As artificial intelligence (AI) develops and its uses continue to grow, there’s still a discussion to be had around how to use AI in a trustworthy and ethical way.

Businesses need to lead the process, creating an honest, global conversation about the benefits of AI not only for the industry but also governments and society at large, a Sage Group report on building a competitive yet ethical AI economy has concluded.

“The next challenge will be to move the global conversation away from AI as a threat, or replacement for humans, and towards encouraging businesses to approach AI as a complement to human ingenuity,” the report states.

According to the study that Sage conducted with a group of international business executives and U.K.-based government officials, the key is for industry leaders, businesses and C-suite executives to define ethical principles that will guide AI development.

This discussion comes at a time when the global AI market is hitting its stride, the International Data Corporation (IDC) reports industries are aggressively investing in AI and cognitive systems, and that worldwide spending on these systems will increase by 54 per cent from 2017, reaching $19.1 billion this year.
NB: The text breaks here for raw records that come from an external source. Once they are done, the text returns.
Simulation summary

## IrCoSi$_{4}$ (iridium cobalt silicide) in R$\bar{3}$m, Fe at the Ir position (Fe$_{\mathrm{Ir}}$), 1 out of 4
DFT (PBEsol) results
near-Fermi-level density of states (DOS, window half-width ≈ 0.4 eV): 0.380 states/eV per atom

## Ga4P2AsSb in R3m, Si substituting for Sb, 1 in 4
DFT (PBEsol) results
remark: doubtful: the moment doesn't fit the electron count, so bands are partly filled on this k-mesh
total magnetic moment per cell: 0.536 μ_B
largest local magnetic moment (spin contribution): 0.086 μ_B

## RuPt2 in Immm, neutral Pt vacancy, 27-atom cell
WC results
near-Fermi-level density of states (DOS, window half-width ≈ 0.4 eV): 1.412 states/eV per atom

## (10$\bar{1}$0)-oriented In surface in P6$_{3}$/mmc, slab thickness = 8.7 Å
revPBE+D3(BJ) results
near-Fermi-level density of states (DOS, window half-width ≈ 0.2 eV): 0.484 states/eV per atom

## C in Fd$\bar{3}$m
HSE06 hybrid DFT results
theoretical band gap: 5.34 eV
measured: band gap = 5.3 eV (diamond, 298 K)

## wurtzite InN in P63mc, (10-10) surface, 12.3 Å film
HSEsol results
electron affinity (EA): 4.81 eV
measured: InN (P63mc): electron affinity = 5.8 eV (approximate value)

## Mg3Zn2CdO6 in P31m, (10-10) surface, 5.0 Å film
r2SCAN meta-GGA results
surface energy: 1.32 J m⁻²

## Ni$_{3}$CoGeSi$_{3}$ in Pm, neutral Ge monovacancy (V$_{\mathrm{Ge}}$), vs. pure elements, 32 atoms/cell
PET-OMat-S (machine-learned potential) results
formation energy: 1.71 eV

## TiV$_{3}$Al$_{2}$C$_{2}$ (titanium vanadium aluminum carbide) in P3m1, neutral Al antisite on the vanadium site (Al$_{\mathrm{V}}$) (site 1 of 3), cell size N$_{atoms}$ = 32
r2SCAN meta-GGA results
average outward displacement of the defect's nearest neighbors: 0.050 Å
maximum atomic displacement in the host lattice: 0.050 Å

## Zn$_{2}$SSe in P3m1
DFT (PBE) results
cell volume per atom: 21.8 Å³/atom

## Ga2CO in P3m1, (11-20) surface, 5.0 Å film
PW91 results
theoretical band gap: 0.00 eV

## (110)-oriented fct PtCo surface, slab thickness = 3.8 Å
DFT (PBEsol) results
surface energy: 2.54 J m⁻²

## CuNi3Sn2 in Immm
DFT (PBEsol) results
near-Fermi-level density of states (DOS, window half-width ≈ 0.2 eV): 0.640 states/eV per atom

## ScAlO$_{3}$ (scandium aluminum oxide) in R$\bar{3}$
DFT (PBEsol) results
remark: doubtful: it includes the strain energy of another functional's geometry
formation energy from the elements: -3.29 eV per atom

## CrSeTe in P3m1, 2D sheet, 2 monolayers
vdW-DF-cx results
near-Fermi-level density of states (DOS, window half-width ≈ 0.2 eV): 0.522 states/eV per atom
DOS spin polarization near E$_{F}$: 64.19 %
largest local magnetic moment (spin contribution): 2.610 μ_B

## Co-Al compound Co$_{2}$Al$_{5}$ in P6$_{3}$/mmc, Ni at the Al position (Ni$_{\mathrm{Al}}$) (next to 10 Al and 3 Co), 1 out of 20
r2SCAN meta-GGA results
ΔE$_{sub}$: 0.76 eV

## K$_{4}$HgP$_{2}$ (potassium mercury phosphide) in R$\bar{3}$m, (11$\bar{2}$0) surface plane, slab thickness = 14.0 Å
DFT (PBE) results
remark: doubtful: it includes the strain energy of another functional's geometry
surface energy: 0.30 J m⁻²

## ScAlN2 in I41/amd, (001) surface, 8.4 Å film
RPBE results
electron affinity (EA): 2.26 eV

## PbSnO2 in P4mm, sheet, 1 layer
DFT-LDA results
remark: doubtful
electron affinity (EA): 3.37 eV

## CsCl-type SiRu
PET-OMat-S (machine-learned potential) results
formation energy from the elements: -0.62 eV per atom
measured: SiRu (phase not stated): formation enthalpy = -67 kJ/mol (298 K)

## Ta$_{2}$Mo$_{2}$O$_{11}$ (tantalum molybdenum oxide) in R$\bar{3}$m, 2D sheet, 1L
DFT (PBE) results
ionization potential (IP): 8.74 eV

## BaSrTi$_{2}$O$_{6}$ (barium strontium titanium oxide) in Cm
r²SCANh results
theoretical maximum gap around the Fermi energy: 3.164 eV
theoretical E$_{LUMO}$ − E$_{HOMO}$: 3.164 eV
measured: Ba0.5Sr0.5TiO3 (alloy, Pm-3m): optical gap = 3.2 eV (film, spin-coated at 8000 rpm on Si(100), annealed 850 C, reflectance Tauc plot)

## LiBiO3 in R-3c
DFT (PBE) results
remark: doubtful: it includes the strain energy of another functional's geometry
formation energy from the elements: -1.18 eV per atom

## NbWTe4 in P-6m2
DFT-LDA results
remark: doubtful: the average over energy may be far from the value at the Fermi level itself, and can even change the other way
near-Fermi-level density of states (DOS, window half-width ≈ 0.4 eV): 0.471 states/eV per atom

First-principles data

[GGA-PBEsol] rock salt AlN with Sc on 16.7% of the cation sites, stress-free, one quasi-random Al40Sc8N48 cell (remark: the same calculation in r2SCAN+rVV10 missed its lab check): energy relative to the wurtzite-type (B4) structure = 134.8 meV per formula unit
[r2SCAN+rVV10] B1-phase ZnO with Mg occupying 25% of cation sites, no applied stress, one SQS realization with cell contents Zn₃₆Mg₁₂O₄₈ (remark: this method missed its lab check): energy relative to the wurtzite-type (B4) structure = 50.1 meV per formula unit
[HSE06 on r2SCAN+rVV10 geometries] cubic zinc-blende GaN with 41.7% of the cations substituted by Y, no applied stress, one SQS realization with cell contents Ga₂₈Y₂₀N₄₈ (remark: not checked against measurements): energy relative to the wurtzite-type (B4) structure = 87.5 meV per formula unit
[LDA] B1-phase AlN with Er occupying 41.7% of cation sites, no applied stress, one SQS realization with cell contents Al₂₈Er₂₀N₄₈ (remark: the same calculation in r2SCAN+rVV10 missed its lab check): energy relative to the wurtzite-type (B4) structure = 156.9 meV per formula unit
[r²SCAN] cubic zinc-blende AlN with 4.17% of the cations substituted by Y, no applied stress, one SQS realization with cell contents Al₄₆Y₂N₄₈ (remark: not checked against measurements): energy relative to the wurtzite-type (B4) structure = 56.2 meV per formula unit
[r²SCAN] rock salt AlN with Lu on 16.7% of the cation sites, stress-free, one quasi-random Al40Lu8N48 cell (remark: the same calculation in r2SCAN+rVV10 missed its lab check): energy relative to the wurtzite-type (B4) structure = 358.8 meV per formula unit
[HSE06 on r2SCAN+rVV10 geometries] layered hexagonal phase of Al₀.₆₇Sc₀.₃₃N with a lanthanum cation fraction of 2.08%, constrained to stay flat, no applied stress, one SQS realization with cell contents Al₃₁Sc₁₆LaN₄₈ (remark: not checked against measurements): energy relative to the wurtzite-type (B4) structure = 98.4 meV per formula unit
[r2SCAN+rVV10] (Zn, Hf)-codoped AlN in the rocksalt structure (25% and 25% of cation sites, respectively), no applied stress, one SQS realization with cell contents Al₂₄Zn₁₂Hf₁₂N₄₈ (remark: this method missed its lab check): energy relative to the wurtzite-type (B4) structure = 185.6 meV per formula unit
[LDA] layered hexagonal (held flat) Al0.83Sc0.17N with In on 16.7% of the cation sites, stress-free, one quasi-random Al32Sc8In8N48 cell (remark: not checked against measurements): energy relative to the wurtzite-type (B4) structure = 181.2 meV per formula unit
[LDA] cubic zinc-blende ZnO with 41.7% of the cations substituted by Mg, no applied stress, one SQS realization with cell contents Zn₂₈Mg₂₀O₄₈ (remark: not checked against measurements): energy relative to the wurtzite-type (B4) structure = 27.0 meV per formula unit
[r2SCAN+rVV10] Al₀.₈₃Sc₀.₁₇N in the layered hexagonal phase constrained flat, with anion-site O at 12.5% and compensating cation vacancies at 4.17% of cation sites, no applied stress, one SQS realization with cell contents Al₃₈Sc₈N₄₂O₆ (remark: not checked against measurements): energy relative to the wurtzite-type (B4) structure = 125.3 meV per formula unit
[LDA] rock salt AlN with Sc on 4.17% of the cation sites, stress-free, one quasi-random Al46Sc2N48 cell (remark: the same calculation in r2SCAN+rVV10 missed its lab check): energy relative to the wurtzite-type (B4) structure = 170.3 meV per formula unit
[HSE06 on r2SCAN+rVV10 geometries] (Ca, Ta)-codoped GaN in the rocksalt structure (25% and 12.5% of cation sites, respectively), no applied stress, one SQS realization with cell contents Ga₃₀Ca₁₂Ta₆N₄₈ (remark: the same calculation in r2SCAN+rVV10 missed its lab check): energy relative to the wurtzite-type (B4) structure = 315.2 meV per formula unit
[GGA-PBEsol] B1-phase GaN with Sc occupying 4.17% of cation sites, no applied stress, one SQS realization with cell contents Ga₄₆Sc₂N₄₈ (remark: the same calculation in r2SCAN+rVV10 missed its lab check): energy relative to the wurtzite-type (B4) structure = 781.7 meV per formula unit
[r2SCAN+rVV10] cubic zinc-blende Al₀.₆₇Sc₀.₃₃N with 12.5% of the cations substituted by Y, no applied stress, one SQS realization with cell contents Al₂₆Sc₁₆Y₆N₄₈ (remark: not checked against measurements): energy relative to the wurtzite-type (B4) structure = 149.5 meV per formula unit
[LDA] Sc:GaN (layered hexagonal, held planar, 50 cat.% Sc, full dopant columns along [0001]), unstrained Ga₂₄Sc₂₄N₄₈ supercell (remark: not checked against measurements): energy relative to the wurtzite-type (B4) structure = 62.3 meV per formula unit
[LDA] B1-phase AlN with B occupying 16.7% of cation sites, no applied stress, one SQS realization with cell contents Al₄₀B₈N₄₈ (remark: the same calculation in r2SCAN+rVV10 missed its lab check): energy relative to the wurtzite-type (B4) structure = 337.8 meV per formula unit
[r2SCAN+rVV10] (Ca, Ti) co-doped layered hexagonal GaN with 16.7% Ca and 16.7% Ti on the cation sites, layers held flat, no applied stress, one SQS realization with cell contents Ga₃₂Ca₈Ti₈N₄₈ (remark: not checked against measurements): energy relative to the wurtzite-type (B4) structure = 270.2 meV per formula unit
[GGA-PBEsol] zinc blende Al0.83Sc0.17N with In on 2.08% of the cation sites, stress-free, one quasi-random Al39Sc8InN48 cell (remark: not checked against measurements): energy relative to the wurtzite-type (B4) structure = 65.3 meV per formula unit
[HSE06 on r2SCAN+rVV10 geometries] cubic zinc-blende AlN with 33.3% of the cations substituted by Lu, no applied stress, one SQS realization with cell contents Al₃₂Lu₁₆N₄₈ (remark: not checked against measurements): energy relative to the wurtzite-type (B4) structure = 102.5 meV per formula unit
[r2SCAN+rVV10] titanium-doped zinc blende Zn₀.₆₇Mg₀.₃₃O, 2.08% of cation sites, with vacancy compensation on 2.08% of cation sites, no applied stress, one SQS realization with cell contents Zn₃₀Mg₁₆TiO₄₈ (remark: not checked against measurements): energy relative to the wurtzite-type (B4) structure = 33.3 meV per formula unit
[r²SCAN] halite-structured Al₀.₆₇Sc₀.₃₃N with a cation-site Ca occupancy of 2.08% and an anion-site O occupancy of 2.08%, no applied stress, one SQS realization with cell contents Al₃₁Sc₁₆CaN₄₇O (remark: the same calculation in r2SCAN+rVV10 missed its lab check): energy relative to the wurtzite-type (B4) structure = 157.7 meV per formula unit
[LDA] halite-structured AlN with a cation-site Mg occupancy of 2.08% and an anion-site O occupancy of 2.08%, no applied stress, one SQS realization with cell contents Al₄₇MgN₄₇O (remark: the same calculation in r2SCAN+rVV10 missed its lab check): energy relative to the wurtzite-type (B4) structure = 183.8 meV per formula unit
[r2SCAN+rVV10] layered hexagonal phase of AlN with a lutetium cation fraction of 4.17%, constrained to stay flat, no applied stress, one SQS realization with cell contents Al₄₆Lu₂N₄₈ (remark: not checked against measurements): energy relative to the wurtzite-type (B4) structure = 212.1 meV per formula unit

An example that brings to mind a robot future like that of I, Robot or the Terminator movies, is a report from the Fast Company about an AI-powered “psychopath” named Norman, which was created as an experiment to teach people how AI systems can be as good or bad as the people and the data sets that make them. Fast Company’s article states that “bias can be baked in very easily, and very unintentionally.”

Another example is the ProPublica investigation from 2016 that found the AI systems being used by U.S. judges to help predict the likelihood of criminals to re-offend were biased against African Americans.

Consumers will hold companies responsible for how AI is used and operated, states Sage, and that accountability will lie with C-suite executives; the key is to stay ahead and create ethical practices and tests that go beyond just the creation of technology but also continually evaluate risks and biases in AI machinery.

The British company’s report states that there is a need for businesses and governments to work together to help create a future where interactions with technology are positive and actually help people and improve work, all framed in an environment of understanding and trust. Implementing an ethical framework for your company is a great place to start, a way to create building blocks for the future of AI technology, it finds.

And the Canadian government is starting to recognize that need to address these issues and implement plans in order to keep up with the ever-changing world of AI.

The federal government, as IT World Canada has previously reported, has provided funding to groups such as the Vector Institute for Artificial Intelligence and the Alberta Machine Intelligence Institution in order to help develop a pan-Canadian AI strategy.

The chief intelligence officer (CIO) of the Government of Canada, Alex Benay, has also been a leader in the conversation around the need for ethical AI practices, and argues that the government is currently lacking much-needed regulation.

Benay is also the co-founder of the CIO Strategy Council, a not-for-profit that brings together public and private sector CIOs to discuss digital issues and help set industry standards. In a recent release the Council called itself an emerging leader “committed to spearheading the development of the first-ever globally-recognized standards for the ethical use of both AI and big data.”

The Sage report offers its own idea of what a framework for building ethical AI practices for business and governments would look like. It suggests creating a government framework, ensuring that AI is held accountable, building trust through transparency, and empowering the workforce.

Sage’s framework for ethical AI Source: Sage Group

When it comes to the economy and using these types of technology, the Sage report argues that achieving ethical AI is core to having successful business models and decision making, and that offering education both internally and to society as a whole is necessary.

“People need to understand how AI works, why it provides the best solution in a given context and why they should welcome assistance from an AI powered platform,” states the report.

Scenarios like the U.S. courts and “Norman” AI that can damage the public’s trust of AI are exactly what parties like Sage, Benay, and CIO Strategy Council are trying to fight by promoting a proactive approach led by leaders in the industry, with support from governments.